The “Norse God” Robert E. Rodes.

Early’s 5,158 foot soldiers, and 16 cannon, had made their way through the Gettysburg area on June 26, when Old Jube held the town for ransom. Moving on from the area, Early’s men had reached the banks of the Susquehanna River before being recalled by Ewell and Lee.

When Richard Ewell broke his corps into three pieces, Ewell ordered Early’s division to approach Gettysburg via the Harrisburg Road. The marching route, though slightly more circuitous than Rodes line of march to Gettysburg, brought Early’s men onto the battlefield from the northeast, and unwittingly on the right flank of the Federal army.

The Federal 11th Corps arrived in Gettysburg late on the morning of July 1st. Their acting commander, Major General Carl Schurz, ordered two of his three divisions to the north of the town. Schurz’s division, now today commanded by Brigadier General Alexander Schimmelfennig, loosely linked with the right flank of the 1st Corps and extended a thin battleline east to the Carlisle Road. Brigadier General Francis C. Barlow’s undersized division picked up the Federal line and extended it to the Carlisle Road.

Sometime after 2 PM, Early’s division arrived essentially undetected on the field.  The curmudgeon deployed 12 cannon of Lieutenant Colonel Hilary P. Jones’ battalion of artillery to the left of the Harrisburg Road (to the left as you approach Gettysburg). Early then deployed his largest brigade, six Georgia regiments commanded by Brigadier General John B. Gordon.  These 1,813 men deployed to the right of the Harrisburg Road, with the exception of the 26th Georgia, who were held back in support of Jones’ cannon. The infantry fixed their gaze on the sizeable hill to their front, Blocher’s Knoll (today known as Barlow’s Knoll).

Rock Creek
Rock Creek

The southern artillerymen focused their fire on the crest of Blocher’s Knoll. To counter the fire, four guns of Lieutenant Bayard Wilkeson’s Battery G 4th United States Artillery, were deployed and began dueling with effect with the southern guns.

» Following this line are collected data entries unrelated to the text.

Calculated properties

We ran Boltzmann equation in r2SCAN+rVV10 on Zn2SnSiAs4 in I-42m (temperature: 300) and found that its mean κ_lat at T = 300 K obtained by solving the phonon Boltzmann equation with r2SCAN force constants is 17.57 W/m·K, its lowest principal lattice thermal conductivity at 300 K from the phonon Boltzmann equation with r2SCAN force constants is 15.37 W/m·K, its κ_L,max/κ_L,min at 300 K (r2SCAN, BTE) is 1.21, its ⟨Γ/ω⟩ (phonon BTE, r2SCAN, 300 K) is 0.64 % and its fractional contribution of intermode tunnelling to κ_ph at T = 300 K from the phonon Boltzmann equation in r2SCAN is 0.64 %.
We ran Boltzmann equation in r2SCAN on PbGeO3 in Cmc21 (temperature: 300) and found that its mean κ_lat at T = 300 K obtained by solving the phonon Boltzmann equation with r2SCAN force constants is 1.39 W/m·K, its lowest principal lattice thermal conductivity at 300 K from the phonon Boltzmann equation with r2SCAN force constants is 1.23 W/m·K, its κ_L,max/κ_L,min at 300 K (r2SCAN, BTE) is 1.34, its ⟨Γ/ω⟩ (phonon BTE, r2SCAN, 300 K) is 6.56 % and its fractional contribution of intermode tunnelling to κ_ph at T = 300 K from the phonon Boltzmann equation in r2SCAN is 19.57 %.
When Nb4MgSe8 in F-43m (temperature: 300) is calculated with Boltzmann equation in r2SCAN, the mean κ_lat at T = 300 K obtained by solving the phonon Boltzmann equation with r2SCAN force constants is 5.94 W/m·K, the lowest principal lattice thermal conductivity at 300 K from the phonon Boltzmann equation with r2SCAN force constants is 5.94 W/m·K, the κ_L,max/κ_L,min at 300 K (r2SCAN, BTE) is 1.00, the ⟨Γ/ω⟩ (phonon BTE, r2SCAN, 300 K) is 0.83 % and the fractional contribution of intermode tunnelling to κ_ph at T = 300 K from the phonon Boltzmann equation in r2SCAN is 1.88 %.
When YZr2Ni3InBi2 in Imm2 (temperature: 300) is calculated with Boltzmann equation in r2SCAN+rVV10, the mean κ_lat at T = 300 K obtained by solving the phonon Boltzmann equation with r2SCAN force constants is 6.85 W/m·K, the lowest principal lattice thermal conductivity at 300 K from the phonon Boltzmann equation with r2SCAN force constants is 6.01 W/m·K, the κ_L,max/κ_L,min at 300 K (r2SCAN, BTE) is 1.26, the ⟨Γ/ω⟩ (phonon BTE, r2SCAN, 300 K) is 0.67 % and the fractional contribution of intermode tunnelling to κ_ph at T = 300 K from the phonon Boltzmann equation in r2SCAN is 1.88 %.
When BiSiTe3 in R-3 (temperature: 300) is calculated with Boltzmann equation in r2SCAN+rVV10, the mean κ_lat at T = 300 K obtained by solving the phonon Boltzmann equation with r2SCAN force constants is 2.09 W/m·K, the lowest principal lattice thermal conductivity at 300 K from the phonon Boltzmann equation with r2SCAN force constants is 0.76 W/m·K, the κ_L,max/κ_L,min at 300 K (r2SCAN, BTE) is 3.63, the ⟨Γ/ω⟩ (phonon BTE, r2SCAN, 300 K) is 1.48 % and the fractional contribution of intermode tunnelling to κ_ph at T = 300 K from the phonon Boltzmann equation in r2SCAN is 3.67 %. Measurements on BiSiTe3 (R-3) find a thermal conductivity of 0.85 W/(m K) (polycrystal, 310 K, less the electrons' part).
When In2GeS in I-42d (temperature: 300) is calculated with Boltzmann equation in r2SCAN, the mean κ_lat at T = 300 K obtained by solving the phonon Boltzmann equation with r2SCAN force constants is 8.00 W/m·K, the lowest principal lattice thermal conductivity at 300 K from the phonon Boltzmann equation with r2SCAN force constants is 7.78 W/m·K, the κ_L,max/κ_L,min at 300 K (r2SCAN, BTE) is 1.04, the ⟨Γ/ω⟩ (phonon BTE, r2SCAN, 300 K) is 1.02 % and the fractional contribution of intermode tunnelling to κ_ph at T = 300 K from the phonon Boltzmann equation in r2SCAN is 1.54 %.
When ZnBeS2 in I-42d (temperature: 300, grain: 20) is calculated with Boltzmann equation in r2SCAN, the mean κ_lat at T = 300 K obtained by solving the phonon Boltzmann equation with r2SCAN force constants is 21.07 W/m·K, the lowest principal lattice thermal conductivity at 300 K from the phonon Boltzmann equation with r2SCAN force constants is 20.96 W/m·K, the κ_L,max/κ_L,min at 300 K (r2SCAN, BTE) is 1.01, the ⟨Γ/ω⟩ (phonon BTE, r2SCAN, 300 K) is 0.63 %, the fractional contribution of intermode tunnelling to κ_ph at T = 300 K from the phonon Boltzmann equation in r2SCAN is 0.57 % and the mean phonon thermal conductivity κ_ph at 300 K and 20 nm grain size calculated with the r2SCAN functional is 3.2 W/m·K.
We ran Boltzmann equation in r2SCAN on rock-salt AlN (temperature: 300, grain: 2) and found that its mean κ_lat at T = 300 K obtained by solving the phonon Boltzmann equation with r2SCAN force constants is 75.31 W/m·K, its lowest principal lattice thermal conductivity at 300 K from the phonon Boltzmann equation with r2SCAN force constants is 75.31 W/m·K, its κ_L,max/κ_L,min at 300 K (r2SCAN, BTE) is 1.00, its ⟨Γ/ω⟩ (phonon BTE, r2SCAN, 300 K) is 0.81 %, its fractional contribution of intermode tunnelling to κ_ph at T = 300 K from the phonon Boltzmann equation in r2SCAN is 0.81 % and its κ_l,avg at T = 300 K and grain size d = 2 nm from r²SCAN Boltzmann transport calculations is 5.62 W/m·K. Experiment gives AlN (P63mc) a thermal conductivity of 2.5 W/(cm K) (single crystal, 300 K, grown by sublimation).
When LiBO2 in Pna2_1 (temperature: 300) is calculated with Boltzmann equation in r2SCAN, the mean κ_lat at T = 300 K obtained by solving the phonon Boltzmann equation with r2SCAN force constants is 37.05 W/m·K, the smallest principal value of the lattice thermal conductivity tensor at 300 K calculated with the r²SCAN functional is 33.4 W/m·K, the κ_L,max/κ_L,min at 300 K (r2SCAN, BTE) is 1.18, the ⟨Γ/ω⟩ (phonon BTE, r2SCAN, 300 K) is 0.60 % and the fractional contribution of intermode tunnelling to κ_ph at T = 300 K from the phonon Boltzmann equation in r2SCAN is 1.00 %.
When FeAlO4H2 in Pmn2_1 (temperature: 300) is calculated with Boltzmann equation in r2SCAN+rVV10 (remark: without scattering by spins), the mean κ_lat at T = 300 K obtained by solving the phonon Boltzmann equation with r2SCAN force constants is 18.21 W/m·K, the lowest directional κ_L at 300 K (r2SCAN+vdW) is 5.36 W/m·K and the κ_L,max/κ_L,min at 300 K (r2SCAN, BTE) is 5.23.
When MoO3 in R3 (temperature: 300) is calculated with Boltzmann equation in r2SCAN, the mean κ_lat at T = 300 K obtained by solving the phonon Boltzmann equation with r2SCAN force constants is 3.63 W/m·K, the lowest principal lattice thermal conductivity at 300 K from the phonon Boltzmann equation with r2SCAN force constants is 3.41 W/m·K, the κ_L,max/κ_L,min at 300 K (r2SCAN, BTE) is 1.19, the ⟨Γ/ω⟩ (phonon BTE, r2SCAN, 300 K) is 2.04 % and the fractional contribution of intermode tunnelling to κ_ph at T = 300 K from the phonon Boltzmann equation in r2SCAN is 19.51 %.
We ran Boltzmann equation in r2SCAN+rVV10 on InGaTe3Se2 in Cm (temperature: 300) and found that its mean κ_lat at T = 300 K obtained by solving the phonon Boltzmann equation with r2SCAN force constants is 1.99 W/m·K, its lowest principal lattice thermal conductivity at 300 K from the phonon Boltzmann equation with r2SCAN force constants is 0.67 W/m·K, its κ_L,max/κ_L,min at 300 K (r2SCAN, BTE) is 6.12, its ⟨Γ/ω⟩ (phonon BTE, r2SCAN, 300 K) is 1.93 % and its fractional contribution of intermode tunnelling to κ_ph at T = 300 K from the phonon Boltzmann equation in r2SCAN is 3.81 %.
When MgSb2Te4 in R-3m (temperature: 300) is calculated with Boltzmann equation in r2SCAN+rVV10, the mean κ_lat at T = 300 K obtained by solving the phonon Boltzmann equation with r2SCAN force constants is 1.59 W/m·K, the lowest principal lattice thermal conductivity at 300 K from the phonon Boltzmann equation with r2SCAN force constants is 0.62 W/m·K, the κ_L,max/κ_L,min at 300 K (r2SCAN, BTE) is 3.32, the ⟨Γ/ω⟩ (phonon BTE, r2SCAN, 300 K) is 3.67 % and the fractional contribution of intermode tunnelling to κ_ph at T = 300 K from the phonon Boltzmann equation in r2SCAN is 8.50 %.
When GaInNa2Ge4 in Cc (temperature: 300) is calculated with Boltzmann equation in r2SCAN, the mean κ_lat at T = 300 K obtained by solving the phonon Boltzmann equation with r2SCAN force constants is 1.38 W/m·K, the lowest principal lattice thermal conductivity at 300 K from the phonon Boltzmann equation with r2SCAN force constants is 1.28 W/m·K, the κ_L,max/κ_L,min at 300 K (r2SCAN, BTE) is 1.21, the ⟨Γ/ω⟩ (phonon BTE, r2SCAN, 300 K) is 3.48 % and the fractional contribution of intermode tunnelling to κ_ph at T = 300 K from the phonon Boltzmann equation in r2SCAN is 16.04 %.
We ran Boltzmann equation in r2SCAN+rVV10 on Al2NaKSb8 in Pmn2_1 (temperature: 300) and found that its mean κ_lat at T = 300 K obtained by solving the phonon Boltzmann equation with r2SCAN force constants is 0.89 W/m·K, its lowest principal lattice thermal conductivity at 300 K from the phonon Boltzmann equation with r2SCAN force constants is 0.42 W/m·K, its κ_L,max/κ_L,min at 300 K (r2SCAN, BTE) is 4.23, its ⟨Γ/ω⟩ (phonon BTE, r2SCAN, 300 K) is 2.82 % and its fractional contribution of intermode tunnelling to κ_ph at T = 300 K from the phonon Boltzmann equation in r2SCAN is 11.03 %.
When Zr3Sn5O16 in Cmmm (temperature: 300) is calculated with Boltzmann equation in r2SCAN, the mean κ_lat at T = 300 K obtained by solving the phonon Boltzmann equation with r2SCAN force constants is 25.53 W/m·K, the smallest principal value of the lattice thermal conductivity tensor at 300 K calculated with the r²SCAN functional is 19.6 W/m·K, the κ_L,max/κ_L,min at 300 K (r2SCAN, BTE) is 1.86 and the ⟨Γ/ω⟩ (phonon BTE, r2SCAN, 300 K) is 1.16 %.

At Oak Hill Robert Rodes heard Early’s cannon reverberate across the plain. Quickly he scribbled a note to his fellow division commander:

                “Heth and Pender are in Reynolds’ front. I can burst through the enemy in an hour.”

                                                                                                Rodes, Major-General.

Rodes, whose earlier assaults on Oak Ridge had failed miserably, looked to renew the action and accomplish what he had set out to do, roll the 1st Corps flank up.

Jubal Early was not one to mince words. “All right burst through.” was his curt response. Thus, the Second Corps offensive was renewed with vigor.

Early set his men to work in two waves. The first would simply consist of five of Gordon’s regiments. The second, trailing wave, consisted Brigadier General Harry Hays’ Louisiana brigade and three North Carolina regiments headed by Colonel Isaac Avery.

As Gordon’s men rolled forward toward Rock Creek, Blocher’s Knoll, and the Federal flank more Confederates joined the fray.